Allegedly, Russia is planning to build a land base in Jufra and a naval base in Sirte. When Turkey rejected the Cairo declaration and went on with its operation, the dialogue was blocked and Russian cabinet ministers decided not to come to Ankara.  

Meanwhile, Turkish President Recep Tayyip Erdoğan sent his team to Tripoli to discuss the economic pie as well as the military situation, without seeing the end of the war. When France, on the other hand, wanted to search a cargo ship on the suspicion that it was carrying arms to Libya, it was met with hostility from a Turkish frigate and knocked on NATO’s door. Sisi’s intervention threat came in the light of these developments.  

Is Sisi serious or is he bluffing? According to Egyptian sources, the Cairo administration has shared information with foreign diplomats that, if the red line is crossed, Egypt will intervene. Independently of how the threat could evolve, there could be several probabilities.

– In the name of all the forces behind Haftar, Egypt is building a “deterrence wall” in front of Turkey’s intervention. Rather, it is trying to build one. Turkey is conducting an intervention with sea and air forces whereas Egypt has a land border of 1,200 kilometers. This gives the advantage to intervention at the border-area fronts.

– With this move, Egypt is aiming to make the U.S. “return to its former stance.” The U.S. is now inclining toward Turkey so that Turkey can block Russia. The Trump administration told Sisi he was right and then turned around and told Erdoğan he was also right. This was the U.S. stance. The increasing role of the Russians in Libya alarmed the American established order. While the Pentagon was tracking Russian planes, it was also trying to nudge Trump. Now, Sisi is trying to sway Trump with the “stability and fighting against terror” card. Also, Sisi is reminding U.S. politics of the importance of their partnership with Egypt in the Middle East order. In the past years, Cairo has shown that it can replace its U.S. partnership with Russia. Further indifference from the American side is opening roads for Russians.

– The Egyptian economy cannot stand a war. Without the loans and grants from the Gulf, Sisi would not have been able to turn the wheels. If the threat becomes an intervention, it will only be possible with the financing of the UAE and Saudi Arabia.  

– After this, while two of its allies are talking about war, the U.S. is bound to clarify its stance. The U.S. stance will determine the course of events.
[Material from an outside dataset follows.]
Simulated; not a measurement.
{"formula": "CsKNbSeS2", "space_group": "P-1", "property": "relaxed structure and formation energy", "method": {"name": "r²SCAN+rVV10", "program": "dft"}, "notes": ["DFT took every step of the relaxation. No distortion of lower symmetry was looked for, except any that an order of spins or orbitals brings, so the crystal may be unstable against one.", "The hull is built from a list of measured and predicted phases of these elements, in the same method. Most of those were relaxed by a learned potential and then loosely by DFT, which in a few left the potential's cell as it was.", "In our tests the cohesive energies of 22 transition metals missed by 0.4 eV per atom on average, and a compound carries its elements' errors in proportion.", "A label such as S1 counts that element's sites, in the structure's order.", "Our list of phases has no other structure of this formula, so none was compared.", "The gap in r²SCAN+rVV10 is typically 20 to 30% too narrow, by our tests."], "values": {"formation_energy_eV_per_atom": -1.388, "energy_above_hull_meV_per_atom": 49, "cohesive_energy_eV_per_atom": 4.28, "band_gap_eV": 1.12, "gap_is_direct": false, "least_direct_gap_eV": 1.33, "density_g_per_cm3": 3.42, "volume_Å3_per_atom": 33.01, "magnetic_order": "none", "dimensions_of_bonding": 3, "is_polar": false, "nearest_neighbours_Å": {"Nb–S": 2.26, "Nb–Se": 2.41, "K–S": 3.23, "Cs–S": 3.53}, "neighbours": {"Cs": "4 S (2 at 3.53, 1 at 3.73 and 1 at 3.80 Å) and 3 Se (1 at 3.64, 1 at 3.66 and 1 at 3.68 Å) [distorted CsS₄Se₃ pentagonal bipyramid; 1 more S at 4.51 Å]", "K": "5 S at 3.23 to 3.85 Å and 2 Se at 3.26 and 3.34 Å", "Nb": "3 S (1 at 2.26 and 2 at 2.38 Å), 1 Se at 2.41 Å and 1 Nb at 2.93 Å [NbS₃Se tetrahedron, angles 104 to 113°]", "Se": "1 Nb at 2.41 Å, 2 K at 3.26 and 3.34 Å and 3 Cs (1 at 3.64, 1 at 3.66 and 1 at 3.68 Å)", "S1": "1 Nb at 2.26 Å, 3 K (1 at 3.23, 1 at 3.44 and 1 at 3.85 Å) and 2 Cs at 3.53 Å", "S2": "2 Nb at 2.38 Å (76° apart), 2 K at 3.30 and 3.44 Å and 2 Cs at 3.73 and 3.80 Å"}, "shortest_distances_of_other_pairs_Å": {"K–Nb": 3.93}, "lowest_mixture_of_other_formulas": [{"formula": "K2Nb3S6", "space_group": "Amm2", "share_of_atoms": 0.367, "formation_energy_eV_per_atom": -1.461, "structure_is_from": "the Materials Project"}, {"formula": "Cs3NbSe4", "space_group": "Pnma", "share_of_atoms": 0.267, "formation_energy_eV_per_atom": -1.396}, {"formula": "Cs3NbS4", "space_group": "Pnma", "share_of_atoms": 0.178, "formation_energy_eV_per_atom": -1.522, "structure_is_from": "Alexandria"}, {"formula": "K2Se", "space_group": "Fm-3m", "share_of_atoms": 0.1, "formation_energy_eV_per_atom": -1.292, "structure_is_from": "the Materials Project"}, {"formula": "K3NbS4", "space_group": "Pnma", "share_of_atoms": 0.089, "formation_energy_eV_per_atom": -1.453, "structure_is_from": "the Materials Project"}], "energy_above_that_mixture_meV_per_atom": 49}, "structure": {"cell": {"a": 7.226, "b": 7.825, "c": 8.576, "alpha": 75.8, "beta": 66.41, "gamma": 63.43}, "sites": [["Cs", "2i", 0.2116, 0.4116, 0.1859], ["K", "2i", 0.4254, 0.8251, 0.345], ["Nb", "2i", 0.1142, 0.9476, 0.8236], ["Se", "2i", 0.3027, 0.6219, 0.7438], ["S", "2i", 0.134, 0.1682, 0.597], ["S", "2i", 0.2604, -0.013, 0.01]], "relaxed_in": "r²SCAN+rVV10", "before_relaxation": {"source": "a calculated one from the Open Quantum Materials Database", "space_group": "P-1", "cell": {"a": 7.294, "b": 7.973, "c": 8.58, "alpha": 76.95, "beta": 69.1, "gamma": 65.27}, "sites": [["Cs", "2i", 0.1642, 0.4333, 0.1998], ["K", "2i", 0.415, 0.8179, 0.3549], ["Nb", "2i", 0.1273, 0.9434, 0.8299], ["Se", "2i", 0.3306, 0.6232, 0.7619], ["S", "2i", 0.1421, 0.1539, 0.6002], ["S", "2i", 0.2325, 0.0202, 0.0299]]}}, "notes_on_the_results": {"notes": ["Through its 1 Se and 3 S, Nb shares an edge with 1 Nb. That count leaves out Cs and K.", "The formation energy is relative to bcc Cs, bcc K, bcc Nb, trigonal Se and orthorhombic S₈.", "No moments survive from a start with parallel spins.", "The band gap is indirect, from the zone-boundary point k = (0.5, 0.5, 0) to Γ. The least direct gap lies at the zone-boundary point k = (0.5, 0, 0.5). Here k is in the reciprocal axes of the conventional cell."], "on_the_method": {"known_error": "On compounds with a large volume per atom in our tests, it missed measured formation enthalpies by 0.06 eV per atom and volumes by 1.7% on average. Its competing phases and elements may have used any of our builds. Put on one zero, their energies agreed within 0.13 meV per atom in nine of ten, but about one magnetic run in fifty ended in another state."}}, "run_times": {"relaxation_and_ground_state": ["The learned potential PET-MAD, first guess at the structure, which DFT may not use (12 atoms): 12 s on 4 vCPUs (AMD EPYC).", "r²SCAN+rVV10 single point, 4 runs (12 atoms): from 5 s to 12 s (both of those: 36 k-points, spin-polarised) on 16 vCPUs, summing to 33 s.", "r²SCAN+rVV10 relaxation, 4 runs (12 atoms): from 8 s (18 k-points, 2 steps) to 23 s (36 k-points, 12 steps) on 16 vCPUs, summing to 50 s.", "r²SCAN+rVV10 single point with band energies, 2 runs (12 atoms, 36 k-points): 17 s (bands at 120 k-points) and 30 s (bands at 52 k-points) on 16 vCPUs (Intel Xeon).", "Together these used 35 vCPU-minutes."]}}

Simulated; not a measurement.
{"material": "amorphous Si₂₃Te₇₇", "nominal_atomic_percent": {"Si": 23.0, "Te": 77.0}, "how_its_cells_were_made": "A learned potential (a NEP) cooled 6 melts of about 100 atoms (starting temperature 1200 K) at 0.7 K/ps, under 0.3 GPa, and another, PET-MAD, annealed them. VASP, in r²SCAN+rVV10 without spin, then relaxed each glass's atoms and volume at 0 K. The melts were cooled under a load, which was chosen to bring six trial glasses near their measured densities. So fast a quench leaves more disorder than a real glass has, and the composition may really crystallise or unmix.", "cells": 6, "density": {"method": "The volume that VASP's r²SCAN+rVV10 gave after the learned potential's quench.", "known_error": "It was about 4% under the measured density in 32 chalcogenide glasses and films.", "g_per_cm3": 4.78}, "thermal_conductivity": {"method": "Calculated by the harmonic theory of Allen and Feldman, in r²SCAN+rVV10 without spin, by our plane-wave PAW DFT code. That relaxed each cell's atoms again at its volume, to 0.003 eV/Å, and found its force constants by perturbation theory, at 300 eV and Γ. They were interpolated to 4×4×4 wavevectors, with the long-ranged forces of the Born charges. Those forces are left out in cells 2 and 6, where the filled and empty levels at that k-point, which may be a defect's, lie within 0.5 eV, and the levels there are smeared by 0.05 eV. A mode's diffusivity sums its couplings to the others by the heat flux, and we gave that sum's delta function a Gaussian's standard deviation of 0.29 to 0.3 meV, which is four spacings of the lower half of the modes. The modes have Bose–Einstein statistics, and the structure is frozen at every temperature. Anharmonicity, the long free paths of sound waves, any electrons' heat and a film's interfaces are left out.", "known_error": "It usually reads low, and it failed its check on changes. For about 35 chalcogenide glasses and films at room temperature, it gave a median of about 0.75 of the measured value, and 0.6 to 1.15 for eight in ten. Most bulk selenides read about 0.7, as did Ge₂Sb₂Te₅, the best-measured film, while one laboratory's films and two Te-rich glasses mostly read high. It followed the changes among bulk Ge–Ga–Se glasses, but among like tellurides it did worse than assuming none. Other temperatures are unchecked, and many such glasses soften or crystallise below 600 K.", "numerical_tests": "In tests on about ten chalcogenide cells, another k-point moved the value at 300 K by up to 4%, and the recommended 500 eV by about 1% at most. Leaving out the Born charges' forces lowered it by 2 to 6%. VASP's force constants, with our own sum, gave 7% more in one cell. Twice the atoms moved GeSe₂'s by −1 ± 3%.", "cautions": ["Some of these results are doubtful; see the notes after them."], "at_300_k_w_per_m_k": 0.113, "its_standard_error_over_the_cells": 0.002, "by_cell_at_300_k_w_per_m_k": {"1": 0.105, "2": 0.112, "3": 0.113, "4": 0.109, "5": 0.113, "6": 0.122}, "thermal_diffusivity_at_300_k_mm2_per_s": 0.105, "by_temperature_w_per_m_k": {"100 K": 0.105, "150 K": 0.109, "200 K": 0.111, "250 K": 0.112, "300 K": 0.113, "400 K": 0.113, "500 K": 0.114, "600 K": 0.114}, "notes_on_the_results": {"cautions": ["In cells 4 and 6, some interpolated modes away from Γ are imaginary, and are left out."]}}, "minimum_thermal_conductivity": {"method": "Cahill and Pohl's formula, for comparison, with the speeds of sound from Voigt's averages of VASP's r²SCAN+rVV10 elastic constants. For those a learned potential proposed how the ions follow a strain.", "known_error": "It reads high. For about 35 chalcogenides, the value at 300 K was a median 1.3 times the measured one, and 1.1 to 2.1 for eight in ten. Such cells' Young's moduli average about 14% under the measured ones, so the speeds are probably a little low.", "longitudinal_and_transverse_speeds_km_per_s": [2.15, 1.17], "at_300_k_w_per_m_k": 0.22, "at_high_temperature_w_per_m_k": 0.23}, "thermodynamics": {"method": "Our harmonic sums over the same r²SCAN+rVV10 modes of our DFT code, at constant volume.", "known_error": "They weren't checked against measurements. They leave out anharmonicity, expansion, the glass transition and the configurational entropy.", "heat_capacity_j_per_g_k": {"100 K": 0.171, "150 K": 0.196, "200 K": 0.21, "250 K": 0.219, "300 K": 0.224, "400 K": 0.23, "500 K": 0.233, "600 K": 0.234}, "vibrational_entropy_at_300_k_j_per_k_and_mole_of_atoms": 44.7, "zero_point_energy_mev_per_atom": 26.3}, "vibrations": {"method": "Our sums over the same harmonic r²SCAN+rVV10 modes and Allen–Feldman diffusivities of our DFT code, with the cells pooled. A participation ratio is 1 where all atoms share a mode's energy equally.", "known_error": "They weren't checked against measurements. In four cells of various glasses, VASP's wavenumbers agreed within about 5 cm⁻¹ (root mean square). So small a cell describes the lowest band poorly, and overstates a localised mode's participation ratio.", "columns": ["per cent of the modes", "their mean diffusivity in mm²/s", "per cent of the conductivity at 300 K", "their mean participation ratio at Γ", "per cent of the infrared intensity at Γ, by the Born charges of cells 1, 3, 4 and 5"], "by_wavenumber_per_cm": {"0 to 50": [22.8, 0.258, 59.5, 0.39, 3.2], "50 to 100": [32.2, 0.102, 32.8, 0.36, 8.9], "100 to 150": [13.7, 0.023, 3.2, 0.15, 7.8], "150 to 200": [8.5, 0.008, 0.7, 0.06, 4.9], "200 to 250": [1.1, 0.001, 0.0, 0.04, 1.8], "250 to 300": [1.3, 0.004, 0.0, 0.03, 7.5], "300 to 350": [10.0, 0.025, 2.1, 0.07, 45.1], "350 to 400": [9.1, 0.023, 1.7, 0.07, 20.1], "400 to 450": [0.4, 0.0, 0.0, 0.03, 0.3], "450 to 500": [1.1, 0.0, 0.0, 0.02, 0.4]}}, "dielectric_response": {"method": "Perturbation theory in r²SCAN+rVV10 by our DFT code, on one shifted k-point, with the ions' part from the harmonic modes at Γ. One soft mode can dominate that part in a cell, so these are medians over cells 1, 3, 4 and 5.", "known_error": "These weren't checked against measurements, and defect levels in a quenched cell's gap can inflate them. In 99 chalcogenide cells the electronic constant was a median 6% above that of a method in VASP, and the static one 9%. In cells 3, 4 and 5, the program warned that the k-points may be too few for this response.", "electronic_dielectric_constant": 10.7, "static_dielectric_constant": 17.5, "mean_born_charges_e": {"Si": 1.89, "Te": -0.56}}, "run_times": ["r²SCAN+rVV10 relaxation, perturbation theory with a field and Allen–Feldman sums in our DFT code, 4 runs (100 atoms): 2,844 to 3,060 s each on 16 vCPUs (AMD EPYC).", "r²SCAN+rVV10 relaxation, perturbation theory and Allen–Feldman sums in our DFT code, 2 runs (100 atoms): 2,881 to 2,914 s each on 16 vCPUs (AMD EPYC)."]}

– The fragilities created by an intervention into Libya would throw Egypt’s domestic stability, gained through an iron fist, into turbulence. Because of this, Egypt may try its chances with a proxy war first. It may reorganize the Libyan National Army and increase its effectiveness. If needed, they can also send the bill to Haftar. The UAE Minister of State for Foreign Affairs, Anwar Gargash, criticized Haftar by saying “Some of our friends have taken their own unilateral decisions.” This may be a sign that they are on another search. Also, as Sisi said, they can arm the tribes and enlarge the front. They can take an “invisible role” in a war led by the Libyan National Army. Or, they can make more use of the “non-state actors” that enable governments to be free of responsibility. This is something they already have done.

Actually, proxy wars have seen their limits in the past months. Turkey has changed the rules of the game on its side. Now, the other side is trying its chances. It is highly doubtful whether they will be able to take steps to change the dynamics of the clash.

Turkey’s foes abstain from taking the risks Turkey has taken. However, Egypt, through this declaration, has helped the Russians have a stronger hand in negotiations with the Turks. If military showdowns do not lead the different sides to the negotiation table, then Sirte-Jufra will be the “separation line.” It is a line that will make hostilities permanent. Tripoli forces do not want to sit at the table before they capture the Oil Crescent, which accommodates 60 percent of Libya’s hydrocarbon reserves. That would be a huge trump card. Those investing in the eastern forces seem determined to prevent this. After all, Libya is becoming more and more tiresome.